Reputation: 1067
I am using configuration file according to guides Configure Spark to setup EMR configuration on AWS, for example, changing the spark.executor.extraClassPath
is via the following settings:
{
"Classification": "spark-defaults",
"Properties": {
"spark.executor.extraClassPath": "/home/hadoop/mongo-hadoop-spark.jar",
}
}
It works prefect and do change spark.executor.extraClassPath
on emr spark conf, but emr has some preset default paths in spark.executor.extraClassPath
, so instead of overwriting the spark.executor.extraClassPath
.I would like to know if there is a way to append the path and keep the default paths such as
{
"Classification": "spark-defaults",
"Properties": {
"spark.executor.extraClassPath": "{$extraClassPath}:/home/hadoop/mongo-hadoop-spark.jar",
}
}
Upvotes: 8
Views: 7983
Reputation: 1166
You can specify it in your emr template as follows
Classification: spark-defaults
ConfigurationProperties:
spark.jars: Your jar location
Upvotes: 1
Reputation: 1319
You can put "spark.jars" in spark-defaults.conf
so even if you are using notebook this configuration will be used.
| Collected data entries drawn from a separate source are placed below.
Crystal & Space group & Method & Efficiency of an ideal solar cell 0.5 μm thick by direct absorption [%] \\
\hline
Ag$_{2}$MnGeS$_{4}$ & I-42m, No. 121 & ML-r2SCAN shifted to the HSE06 gap & 20.9 \\
Al$_{2}$OTeS & C2/m, No. 12 & ML-r2SCAN+rVV10 shifted to the HSE06 gap & 2.8 \\
Mg$_{31}$MnO$_{32}$ & Pm-3m, No. 221 & ML-r2SCAN shifted to the HSE06 gap & 0.1 \\
K$_{2}$(SH)(SeH) & Pm, No. 6 & ML-r2SCAN shifted to the HSE06 gap & 0.0 \\
RaGa2Si2O8 & C2/c & ML-r2SCAN shifted to the HSE06 gap & 0.0 \\
SrGaCl$_{5}$ & Pnma, No. 62 & ML-r2SCAN shifted to the HSE06 gap & 0.0 \\
CsYCdBr$_{6}$ & P312, No. 149 & ML-r2SCAN+rVV10 shifted to the HSE06 gap & 0.0 \\
K$_{2}$MgSe$_{2}$ & Ibam, No. 72 & ML-r2SCAN+rVV10 shifted to the HSE06 gap & 0.7 \\
CuInAl$_{4}$S$_{8}$ & F-43m, No. 216 & ML-r2SCAN+rVV10 shifted to the HSE06 gap & 14.3 \\
C$_{16}$H$_{12}$S$_{3}$O$_{4}$Re & P1, No. 1 & ML-r2SCAN+rVV10 shifted to the HSE06 gap & 8.5 \\
Cs$_{3}$EuV$_{2}$O$_{8}$ & P2$_{1}$/m, No. 11 & ML-r2SCAN shifted to the HSE06 gap & 1.3 \\
Tl$_{2}$CuPdF$_{6}$ & I4/mmm, No. 139 & ML-r2SCAN shifted to the HSE06 gap & 3.4 \\
Cs$_{4}$KAg$_{3}$O$_{12}$ & Immm, No. 71 & ML-r2SCAN shifted to the HSE06 gap & 12.1 \\
Ca$_{7}$Ba$_{6}$F$_{31}$ & R3, No. 146 & ML-r2SCAN shifted to the HSE06 gap & 12.0 \\
KSbIn$_{2}$Cl$_{6}$ & R3, No. 146 & ML-r2SCAN+rVV10 shifted to the HSE06 gap & 1.1 \\
Ca$_{3}$(SeO$_{3}$)$_{2}$I$_{2}$ & C2/c, No. 15 & ML-r2SCAN shifted to the HSE06 gap+SOC & 0.0 \\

Estimates, from a fitted model

For each compound: ML-estimated formation enthalpy [eV/atom]; ML-estimated shear modulus [GPa]; ML-estimated Debye temperature [K]; ML-estimated melting point [K]
Fe₂Al₂NO₇: -2.19 61 565 1501
Nb₇CaS₉: -1.26 57 352 1852
OsMnO₄: -1.47 64 410 1411
CCa₂N₂: -0.91 30 434 1439
AsTaO: -1.59 80 349 1850
Y1.08Ga0.92O3: -3.19 76 526 2210
Bi4CO4: -0.91 20 181 908
Hf₂Sb (P4/nmm, tetragonal): -0.64 46 213 2298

Output of a DFT surrogate for real and hypothetical materials (not calculations).

Crystal & Symmetry & Case & Method & Remark & Result \\
\hline
monoclinic Li$_{12}$MgSn$_{2}$O$_{9}$ & Pc, No. 7 & - & ML-r2SCAN, quasi-harmonic to first order & - & r²SCAN orientation-averaged coefficient of linear thermal expansion at 300 K 17.1 ppm/°C \\
tetragonal BeMnPF & P4/nmm, No. 129 & neutral beryllium monovacancy, Be-rich limit & ML-DFT (r2SCAN) & - & ΔE$_{f}$ 0.96 eV \\
tetragonal BaHg$_{2}$O$_{2}$F$_{2}$ & P4/mbm, No. 127 & - & ML-DFT (r2SCAN) & - & m$_{h}$* 1.81 m0 \\
cubic Y$_{3}$Ir$_{4}$Sn$_{4}$ & Pm-3m, No. 221 & - & ML-DFT (r2SCAN) & - & compression modulus 134 GPa \\
UFeH6 & R-3m & - & ML-DFT (r2SCAN) & - & m$_{h}$* 8.8 m0 \\
In$_{0.625}$Ga$_{0.375}$As$_{0.375}$P$_{0.625}$/Al$_{0.375}$In$_{0.625}$P heterojunction on GaP$_{0.875}$Sb$_{0.125}$(001) & - & - & ML-HSE06 + spin-orbit coupling & this method failed a lab check & valence band offset ΔE$_{v}$ (positive if lower in In$_{0.625}$Al$_{0.375}$P) 0.48 eV \\
two-layer TaIrSe$_{4}$ & - & - & ML-r2SCAN+rVV10 & this method failed a lab check & ideal work of separation 0.340 J/m2 \\
F solute in hcp Co at 400 K & - & - & ML-DFT (r2SCAN) & - & free energy of grain boundary segregation -1.16 eV \\
Mg2CdTeO2 & Cmc21 & - & ML-r2SCAN and r2SCAN+rVV10 & - & high-frequency relative permittivity 4.74 \\
orthorhombic CuZnGaS$_{3}$ (100) & Cmm2, No. 35 & - & ML-r2SCAN+rVV10 & - & ionization energy 5.37 eV \\
SrHf0.75Ti0.25O3/NaSbO3 on NdScO3(001) & - & - & an ML model of a dielectric-dependent hybrid + spin-orbit coupling & this method failed a lab check & valence band offset ΔE$_{v}$ (positive if lower in NaSbO$_{3}$) 0.28 eV \\
monoclinic KAgBi$_{8}$F$_{26}$ & C2/c, No. 15 & - & ML-DFT (r2SCAN) & without LO-TO splitting & highest-frequency Γ mode without LO–TO splitting 474 cm⁻¹ \\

Estimates, from a fitted model

# ML-estimated thermal conductivity κ [W/m·K]
Rh0.04Co0.96As2 10.1
Cd0.91Zn0.09Te (F-43m) 2.80
Bi2BrNO4 0.84
MgGeAs2 8.4
Ba3MoO6 (Fm-3m) 1.32
Pb5C3O11 1.05
Mg0.12Be0.03Zn0.84Ga0.01Se 3.86
Li13As4N10Cl3 (Fm-3m) 3.16
Al0.77B0.23N 15.9
ScNiS 12.4
CeOSmSe2 1.39
Sr(HO)2 8.1
RbLaAl3F13 2.09
MgAg2SnSe4 0.67
KSbTe2 0.80
Li4Re6Te11 1.82
CaGe2Sr2 1.22
Sr3InAs3 1.21
Ho2Te3 1.36
PtF2 9.1
HfFePd 12.7
MnGeSe3 2.78
Li4TiBi6Si3O19 1.27
BeAl1.98Cr0.02O4 28.6
HfCdSb 14.0
YTi4ZnH3O12 1.82
Fe2Si3 (P-4c2) 9.6
Sc2Se3S12 (P21/c) 1.71
O6H4MnI (C2/m) 1.12
RuC3O8 4.64
GeBiTe3 0.71
Li2YbLuF8 2.86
1. SeSn₂Te [R3m], tellurium self-interstitial (Teᵢ), Δμ at the growth limit of lowest defect ΔHf: ML-r2SCAN+rVV10 with HSE06 band edges (remark: further charges may be stable) defect formation enthalpy with the Fermi energy at midgap 0.96 eV
2. β-(Al₀.₇₅Ga₀.₂₅)₂O₃/β-Al₁.₂₅In₀.₂₅Ga₀.₅O₃ heterostructure grown on β-Ga₂O₃(001): an ML model of a dielectric-dependent hybrid + SOC (remark: this method failed a lab check) barrier height for holes going from the first layer to the second layer -0.07 eV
Neural-network predictions for possibly hypothetical materials (not calculations):

formula; space group; system; theory; ionization potential (IP) [eV]
AlGe4As4; P21/c; (001) surface, from the bulk band edges; ML-r²SCAN; 4.99
CaN2Si (011); P212121, No. 19; from the bulk band edges; ML-HSE06; 4.37
BaF12Sb2 (10-3); P-1, No. 2; from the bulk band edges; ML-r2SCAN+rVV10; 10.83
Ag3As3Ca2K6P8 (001); Cmcm, No. 63; from the bulk band edges; ML-HSE06; 3.06
NaO2Sb (110); C2/c, No. 15; from the bulk band edges; ML-r²SCAN; 4.18
RbS2Sb (110); P21/c, No. 14; from the bulk band edges; ML-r2SCAN+rVV10; 4.44
BiCrO4Pb (101); Pnma, No. 62; from the bulk band edges; ML-r2SCAN+U; 4.58
BaZnOTe; R3m; (12-32) surface, from the bulk band edges; ML-HSE06; 4.81
O20Pb3Sn7 (101); Cmmm, No. 65; from the bulk band edges; ML-HSE06; 8.34
FPSrZn (102); P4/nmm, No. 129; from the bulk band edges; ML-r²SCAN; 3.75
AgAsS4Sn (130); Imma, No. 74; from the bulk band edges; ML-r²SCAN; 5.64
Mo2Nb2O14W (101); C2/c, No. 15; from the bulk band edges; ML-HSE06; 9.30
La2Se3 (103); Fddd, No. 70; from the bulk band edges; ML-r2SCAN+rVV10; 5.50
Rb2ZnSnO4; C2221; (110) surface, from the bulk band edges; ML-HSE06; 5.29
Gd2H2ICl3; P3m1; (10-12) surface, from the bulk band edges; ML-r2SCAN+rVV10; 6.45
AsCa4OSb (110); I4mm, No. 107; from the bulk band edges; ML-r²SCAN; 2.59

amorphous Ta66Bi34 oxide
functional: ML-r²SCAN+rVV10
remark: a learned potential made the glass
density: 8.12 g/cm³

VCoSi/6H-SiC (0001) interface
functional: ML-r²SCAN with HSE06 band edges
remark: this method failed a lab check
electron barrier: 0.93 eV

## O$_6$PdTh$_2$ (P2$_1$)
ML-r2SCAN results
energy of formation: -2.87 eV/atom

## Co$_6$Si$_6$Ti (P6/mmm), (0001) surface plane
ML-r2SCAN results
surface energy: 2.19 J/m2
Estimates, from a fitted model

For each compound: ML-estimated atomic volume [Å³]; ML-estimated shear modulus [GPa]; ML-estimated heat conductivity [W/(cm K)]; ML-estimated ΔH_f [eV/atom]
RbNa9Ta3SbO14 = 13.82 33.6 0.0110 -2.39
Hg3O2Br2 = 21.7 11.4 0.0079 -0.56
SrEu2CoO5 = 13.42 57 0.0348 -2.89
C4O10P6S3 = 17.20 7.5 0.0405 -1.13
RbCPd2F9 = 15.47 9.2 0.0125 -2.01
AlH3Br3N = 20.7 5.9 0.0111 -0.95
ClMnSe2Bi = 24.8 18.6 0.0097 -0.75
Ca4Si2Cl2O7 = 15.02 41.5 0.0296 -3.30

Q: What does ML-r2SCAN with HSE06 band edges give for Mo2B on Si(001), with segregated La (remark: this method failed a lab check)?
A: The Schottky barrier Φn is 0.31 eV.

Hope it will solve your problem
Upvotes: 0
Reputation: 1026
Specifying full path for all additional jars while job sumit will work for you.
-- jars
This option Will submit these jars to all the executors and will not change default extra classpath
One more option I know but I only tried it with Yarn conf not sure about EMR though
./bin/spark-submit --class "SparkTest" --master local[*] --jars /fullpath/first.jar,/fullpath/second.jar /fullpath/your-program.jar
Upvotes: 0